Starting a lodge and guide service at an unknown mountain that Lang estimates is suitable for about three percent of the world’s skiers was a steep uphill slog. “When I’d go home to Sweden each summer, I would never have any money,” he says of the early years. “People were always asking me, ‘Why are you doing this? You aren’t so young, why don’t you stay here and settle down?” Despite the words of discouragement, Lang kept at it, multitasking like a man possessed until word finally got out among skiing’s elite: La Grave is the shit, and Lang’s the guy to show you around.

Lang’s road to La Grave is a classic ski-bum tale: Starts skiing on modest slopes in his native Sweden, his passion fueled by watching national hero Ingemar Stenmark on television. Takes a trip to Verbier at age 16, where he is introduced to big terrain. From that point on, his dreams are of a winter in the Alps. He realizes them a few years later in 1981 when, at 21, after a stint of required military service (serving as an army sniper) and a self-guided expedition to Russia’s Caucasus Mountains, he moves to Chamonix. He intends to ski there for one season but stays for seven. He visits La Grave in 1986, then a relatively unknown place.

And he just knew.

“I found an old village and an old hotel and a lift with 2,200 vertical meters with no people on it,” the soft-spoken Lang explains. Two years later, in 1988, Lang found a pair of investors to help him buy La Chaumine. He opened the Skier’s Lodge in 1989.

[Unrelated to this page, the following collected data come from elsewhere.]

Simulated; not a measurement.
{"formula": "Sr2PtCu3As4", "space_group": "P-4m2", "property": "electric field gradients and quadrupole couplings", "method": {"name": "r²SCAN", "program": "dft", "known_error": "In our tests on 74 crystals, 83 quadrupole couplings of various elements lay typically 10% from the measured ones, and within 25% four times in five, though small ones can be far off."}, "notes": ["The gradients are for atoms at rest. Vzz is the tensor's principal value of largest size. A coupling is the size of eQVzz/h, for the isotope's tabulated quadrupole moment Q (Stone, IAEA, INDC(NDS)-0833, 2021). A site's number counts its element's sites in the structure's order.", "Spin–orbit coupling is left out, which can move the gradients at and beside Pt. In our tests it moved some heavy elements' by next to nothing, and Bi's in Bi₂Se₃ by over half."], "caution": "Some of these results are doubtful; see the notes after them.", "values": {"sites": {"Sr": {"Vzz_1e21_V_per_m2": 0.88, "asymmetry": 0.06, "isotope": "87Sr", "quadrupole_coupling_size_MHz": 6.5, "highest_NQR_line_MHz": 1.08}, "Pt": {"Vzz_1e21_V_per_m2": null}, "Cu1": {"Vzz_1e21_V_per_m2": 1.05, "asymmetry": 0.0, "Vzz_axis": "along c", "isotope": "63Cu", "quadrupole_coupling_size_MHz": 5.58, "highest_NQR_line_MHz": 2.79}, "Cu2": {"Vzz_1e21_V_per_m2": -0.92, "asymmetry": 0.59, "Vzz_axis": "along c (towards a neighbouring As)", "isotope": "63Cu", "quadrupole_coupling_size_MHz": 4.87, "highest_NQR_line_MHz": 2.57}, "As1": {"Vzz_1e21_V_per_m2": -18.7, "asymmetry": 0.0, "isotope": "75As", "quadrupole_coupling_size_MHz": 141, "highest_NQR_line_MHz": 70.4}, "As2": {"Vzz_1e21_V_per_m2": -16.9, "asymmetry": 0.0, "isotope": "75As", "quadrupole_coupling_size_MHz": 127, "highest_NQR_line_MHz": 63.7}, "As3": {"Vzz_1e21_V_per_m2": 4.59, "asymmetry": 0.72, "isotope": "75As", "quadrupole_coupling_size_MHz": 34.5, "highest_NQR_line_MHz": 18.7}}}, "structure": {"cell": {"a": 4.376, "c": 9.904}, "sites": [["Sr", "2g", 0, 0.5, 0.2506], ["Pt", "1a", 0, 0, 0], ["Cu", "1b", 0.5, 0.5, 0], ["Cu", "2g", 0, 0.5, 0.6206], ["As", "1c", 0.5, 0.5, 0.5], ["As", "1d", 0, 0, 0.5], ["As", "2g", 0, 0.5, 0.8681]], "relaxed_in": "r²SCAN", "starting_structure": "a calculated one from the Alexandria database"}, "ground_state": {"method": "r²SCAN", "program": "dft", "energy_above_hull_meV_per_atom": 110, "magnetic_order": "none"}, "notes_on_the_results": {"notes": ["In 10²¹ V/m², Vzz comes out as +3.37 (asymmetry 0.00) at Pt. That isn't given as a value, since it's what is left of large parts that cancel, on which our codes have disagreed.", "At Cu2, a coarser mesh of k-points changes the gradient by 8%.", "By Löwdin's projections, Cu1's d orbitals hold 9.75 electrons, and dxy + dx²−y² − (dxz + dyz)/2 − dz² is +0.02, with z along the axis of Vzz; Cu2's d orbitals hold 9.69 electrons, and dxy + dx²−y² − (dxz + dyz)/2 − dz² is −0.01, with z along the axis of Vzz. These counts move charge from anions to cations, so they compare only between sites with like neighbours, and to about 0.03 electron. A positive imbalance makes Vzz more positive, but uneven p orbitals, which aren't counted, often outweigh it.", "At Sr, As1, As2 and As3, a coarser mesh of k-points may change the gradient by up to a quarter, or by 0.04 × 10²¹ V/m² where it is small."]}, "run_times": {"this_property": ["r²SCAN single point with electric field gradients (10 atoms, 2,028 k-points): 76 s on 16 vCPUs (Intel Xeon).", "r²SCAN single point with electric field gradients (10 atoms, 968 k-points): 77 s on 4 vCPUs (Intel Xeon).", "r²SCAN single point (10 atoms, 486 k-points): 70 s on 4 vCPUs (Intel Xeon).", "Together these used 30 vCPU-minutes."]}}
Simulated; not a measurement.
{"formula": "Zr2Pd4Zn3", "space_group": "C2/m", "property": "plasma frequency and Fermi velocity", "method": {"name": "r²SCAN", "program": "The DFT code and BoltzTraP2 26.3.1", "known_error": "In our tests on 28 metals, its plasma frequencies missed the measured ones by 13% in the median and were mostly too high, most of all in the magnets Fe and FeSn, at 1.7 and 2.6 times the measured."}, "notes": ["BoltzTraP2 interpolated the bands from 418 irreducible k-points. The sums over the Fermi surface are at 300 K, without spin–orbit coupling. The plasma frequency is Drude's, unscreened. All electrons are taken to have one mean free path λ, which isn't calculated. Correlations that make electrons heavier are left out."], "values": {"plasma_frequency_eV": 3.24, "rms_fermi_velocity_1e5_m_per_s": 4.36, "resistivity_times_mean_free_path_1e-16_ohm_m2": 21.7, "lowest_plasma_frequency_eV": 2.26, "highest_plasma_frequency_eV": 3.77, "resistivity_times_mean_free_path_along_best_axis_1e-16_ohm_m2": 16.2, "resistivity_times_mean_free_path_along_worst_axis_1e-16_ohm_m2": 41.9}, "structure": {"cell": {"a": 8.709, "b": 4.039, "c": 8.485, "beta": 107.11}, "sites": [["Zr", "4i", 0.3194, 0, 0.7751], ["Pd", "4i", 0.0222, 0, 0.3391], ["Pd", "4i", 0.3425, 0, 0.1097], ["Zn", "2a", 0, 0, 0], ["Zn", "4i", 0.3505, 0, 0.4417]], "relaxed_in": "r²SCAN", "starting_structure": "a calculated one from the Alexandria database"}, "ground_state": {"method": "r²SCAN", "program": "dft", "energy_above_hull_meV_per_atom": 27, "magnetic_order": "none"}, "notes_on_the_results": {"notes": ["The plasma frequency is 3.77 eV along b, 3.49 at 5° from [10−1] and 2.26 at 4° from [101], with a root mean square of 3.24. On their own k-mesh, these sums have 0.34 states per eV and atom at the Fermi level.", "The resistivity times λ is 16.2 × 10⁻¹⁶ Ω m² along b, 19.0 at 3° from [10−1] and 41.9 along [101], with a harmonic mean of 21.7."]}, "run_times": {"this_property": ["r²SCAN single point with band energies, 3 runs (9 atoms, 300 k-points): from 12 s (bands at 164 k-points) to 19 s (bands at 320 k-points) on 16 vCPUs (AMD EPYC), summing to 46 s.", "BoltzTraP2, band interpolation and Boltzmann transport, 2 runs (9 atoms, 5 bands): 3 s (164 irreducible k-points) and 4 s (418 irreducible k-points) on 4 vCPUs (AMD EPYC).", "Together these used 13 vCPU-minutes."]}}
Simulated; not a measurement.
{"formula": "V2Mo2Cr", "space_group": "Cmcm", "property": "plasma frequency and Fermi velocity", "method": {"name": "r²SCAN", "program": "The DFT code and BoltzTraP2 26.3.1", "known_error": "In our tests on 28 metals, its plasma frequencies missed the measured ones by 13% in the median and were mostly too high, most of all in the magnets Fe and FeSn, at 1.7 and 2.6 times the measured."}, "notes": ["BoltzTraP2 interpolated the bands from 654 irreducible k-points. The sums over the Fermi surface are at 300 K, without spin–orbit coupling. The plasma frequency is Drude's, unscreened. All electrons are taken to have one mean free path λ, which isn't calculated. Correlations that make electrons heavier are left out.", "These are the figures of the magnetic order that is given, and can change much with that order.", "The remaining notes are on the crystal's structure and ground state.", "r²SCAN puts the magnetic metals Cr, Fe and Co too low in energy beside many of their compounds, so one that has been made can seem unstable, most of all where that element is among its competing phases.", "r²SCAN can give a metal moments that are too large, or that the real one lacks, and can choose the wrong order."], "values": {"plasma_frequency_eV": 5.53, "rms_fermi_velocity_1e5_m_per_s": 5.56, "resistivity_times_mean_free_path_1e-16_ohm_m2": 9.51, "lowest_plasma_frequency_eV": 4.18, "highest_plasma_frequency_eV": 6.37, "resistivity_times_mean_free_path_along_best_axis_1e-16_ohm_m2": 7.46, "resistivity_times_mean_free_path_along_worst_axis_1e-16_ohm_m2": 16.3, "spin_polarisation_of_current_percent": -7}, "structure": {"cell": {"a": 4.257, "b": 15.189, "c": 4.321}, "sites": [["V", "4c", 0, 0.0512, 0.25], ["V", "4c", 0, 0.2486, 0.25], ["Mo", "4c", 0, 0.4479, 0.25], ["Mo", "4c", 0, 0.6521, 0.25], ["Cr", "4c", 0, 0.8505, 0.25]], "relaxed_in": "r²SCAN", "starting_structure": "a calculated one from the Alexandria database"}, "ground_state": {"method": "r²SCAN", "program": "dft", "energy_above_hull_meV_per_atom": 66, "magnetic_order": "ferrimagnetic"}, "notes_on_the_results": {"notes": ["The plasma frequency is 6.37 eV along c, 5.80 along a and 4.18 along b, with a root mean square of 5.53.", "The resistivity times λ is 7.46 × 10⁻¹⁶ Ω m² along c, 8.34 along a and 16.3 along b, with a harmonic mean of 9.51.", "The mean plasma frequency is 3.78 eV for the majority spin and 4.04 eV for the minority spin, which add in squares. In these sums the two spins have 0.22 and 0.31 states per eV and atom, with root-mean-square velocities of 5.94 and 5.29 × 10⁵ m/s. With one relaxation time, the current's spin polarisation is 7%, in favour of the minority spin."]}, "run_times": {"this_property": ["r²SCAN single point with band energies, 6 runs (10 atoms, 672 k-points, spin-polarised): from 27 s (bands at 112 k-points) to 39 s (bands at 320 k-points) on 16 vCPUs (AMD EPYC), summing to 3.2 min.", "BoltzTraP2, band interpolation and Boltzmann transport, 3 runs (10 atoms): from 11 s (17 bands, 112 irreducible k-points) to 20 s (19 bands, 654 irreducible k-points) on 4 vCPUs (AMD EPYC), summing to 44 s.", "Together these used 54 vCPU-minutes."]}}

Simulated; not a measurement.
{"formula": "Cs4AgIBr2", "space_group": "P2/m", "property": "Bader charges", "method": {"name": "r²SCAN+rVV10, with Bader's analysis of the density", "program": "our DFT code", "known_error": "In our tests on over 100 crystals, our DFT code's and VASP's mean charges of an element differed by 0.01 e in the median, and by about 0.3 e at most, in perchlorates, where our DFT code's match a calculation with all the electrons."}, "notes": ["A Bader charge is not an oxidation state: in a salt it's usually smaller, and in an alloy it also counts how the atoms share the space.", "Our own script averages the atoms' charges, and gives any maximum of the density on a bond between two like atoms of a non-metal or metalloid to those atoms.", "The values leave out spin–orbit coupling.", "The remaining notes are on the crystal's structure and ground state.", "r²SCAN+rVV10 puts Cu's and Ag's filled d levels too high, so such a compound's gap is typically 1 to 2 eV too narrow, and can close."], "structure": {"cell": {"a": 9.063, "b": 5.213, "c": 9.088, "beta": 109.25}, "sites": [["Cs", "2m", 0.2415, 0, 0.7343], ["Cs", "2n", 0.252, 0.5, 0.264], ["Ag", "1a", 0, 0, 0], ["I", "1e", 0.5, 0.5, 0], ["Br", "1f", 0, 0.5, 0.5], ["Br", "1g", 0.5, 0, 0.5]], "relaxed_in": "r²SCAN+rVV10", "starting_structure": "a calculated one from the Alexandria database"}, "values": {"mean_charges_e": {"Cs": 0.8, "Ag": -0.72, "I": -0.81, "Br": -0.84}, "mean_basin_volumes_Å3": {"Cs": 42.5, "Ag": 57.6, "I": 63.0, "Br": 49.5}}, "ground_state": {"method": "r²SCAN+rVV10", "program": "our DFT code", "energy_above_hull_meV_per_atom": 97, "magnetic_order": "none"}, "notes_on_the_results": {"notes": ["The basins leave out 4% of the cell, where the density is under 0.001 electrons per bohr³."]}, "run_times": {"this_property": ["Our DFT code, r²SCAN+rVV10 single point with Bader charges (8 atoms, 96 k-points): 52 s on 4 vCPUs (Intel Xeon)."]}}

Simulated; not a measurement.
{"formula": "Ca4Ta2O9", "space_group": "Pbcn", "property": "effective masses", "method": {"name": "r²SCAN without spin–orbit coupling or phonons, as the bare bands' conductivity masses, averaged over each edge's carriers at 300 K", "program": "The DFT code and BoltzTraP2 26.3.1"}, "notes": ["A carrier's mass is the harmonic mean over directions.", "The distance to the next band is the least at one k-point, among the states within 0.1 eV of the edge.", "A density-of-states mass gives the effective density of states at 300 K, and can lie under the conductivity mass where a band isn't parabolic.", "Spin–orbit coupling on its heavy atoms can change the masses markedly.", "The remaining notes are on the crystal's structure and ground state.", "In a wide-gap oxide of Ti, V, Nb, Ta, Mo or W, the gap in r²SCAN is typically 0 to 15% below the measured edge of absorption, by our tests."], "caution": "Some of these results are doubtful; see the notes after them.", "structure": {"cell": {"a": 9.781, "b": 5.646, "c": 14.717}, "sites": [["Ca", "8d", 0.1646, -0.0005, 0.2046], ["Ca", "8d", 0.1639, 0.0062, 0.4879], ["Ta", "8d", 0.0038, 0.5024, 0.8536], ["O", "4c", 0, 0.7556, 0.25], ["O", "8d", 0.0145, 0.1885, 0.0929], ["O", "8d", 0.1311, 0.3686, 0.2541], ["O", "8d", 0.1455, 0.3568, 0.9179], ["O", "8d", 0.1586, 0.3393, 0.5986]], "relaxed_in": "r²SCAN", "starting_structure": "a calculated one from the Materials Project"}, "values": {"electron_mass_mₑ": 4.7, "electron_masses_by_direction_mₑ": {"along c": 3.6, "along a": 5.3, "along b": 5.7}, "electron_density_of_states_mass_mₑ": 4.5, "effective_density_of_conduction_states_at_300_K_per_cm3": 2.4e+20, "conduction_bottom_at": "Γ", "distance_to_the_next_conduction_band_eV": 0.0, "hole_mass_mₑ": 14, "hole_masses_by_direction_mₑ": {"along b": 7.0, "along a": 23, "along c": 30}, "hole_density_of_states_mass_mₑ": 11, "effective_density_of_valence_states_at_300_K_per_cm3": 8.8e+20, "valence_top_at": "Γ", "distance_to_the_next_valence_band_eV": 0.0}, "ground_state": {"method": "r²SCAN", "program": "dft", "energy_above_hull_meV_per_atom": 57, "magnetic_order": "none"}, "notes_on_the_results": {"notes": ["A check of the slopes at some points suggests that the interpolation makes the electrons about 10% too heavy.", "A check of the slopes at some points suggests that the interpolation makes the holes about 9% too heavy.", "The remaining notes are on the crystal's structure and ground state.", "The crystal lies 57 meV per atom above another structure of this formula, one from the Materials Project in space group P2_1/c."], "on_the_method": {"known_error": "We have no test on bands as narrow as its electrons' and holes', whose masses depend strongly on the functional, and whose real carriers often hop as small polarons."}}, "run_times": {"this_property": ["r²SCAN single point with band energies, 6 runs (60 atoms, 12 k-points): from 26 s (bands at 45 k-points) to 4.4 min (bands at 320 k-points) on 16 vCPUs, summing to 16 min.", "BoltzTraP2, band interpolation and Boltzmann transport (60 atoms, 31 bands, 308 irreducible k-points): 10 s on 4 vCPUs (Intel Xeon).", "Together these used 4.2 vCPU-hours."]}}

Now he spends six days a week escorting clients up, down, and around a 13,065-foot mountain that has no ski patrol or avalanche control, is laced with fall-and-die pitches, dimpled with snow-covered crevasses, and offers what is probably the most challenging lift-served terrain in the world.

For Lang, the Skier’s Lodge exists merely as an extension of La Grave’s terrain. “Skiing needs places like La Grave,” he says. “Because it’s a dream. And what can you do without a dream?”

LANG TIME
Born: May 10, 1960; Borlange, Sweden.
Extreme Endorsement: When Doug Coombs holds his steeps camp at La Grave, Lang is his guide.
Take that, Seth Morrison: Lang skis on a one-of-a-kind, handmade pair of K2 fat skis that were hand-delivered to him by the company’s general manager, Tim Petrick.
Swedening the Deal: Lang founded the Swedish Guide Organization and saw it through the arduous and expensive Union Internationale Des Association De Guides De Montagne (UAIGM) guide-certification process.
Sixth Sense: In January 2001, while skiing with clients at nearby Serre Chevalier, Lang found and rescued a snowboarder who had been completely buried in an avalanche-and who wasn’t wearing a beacon-in less than 10 minutes.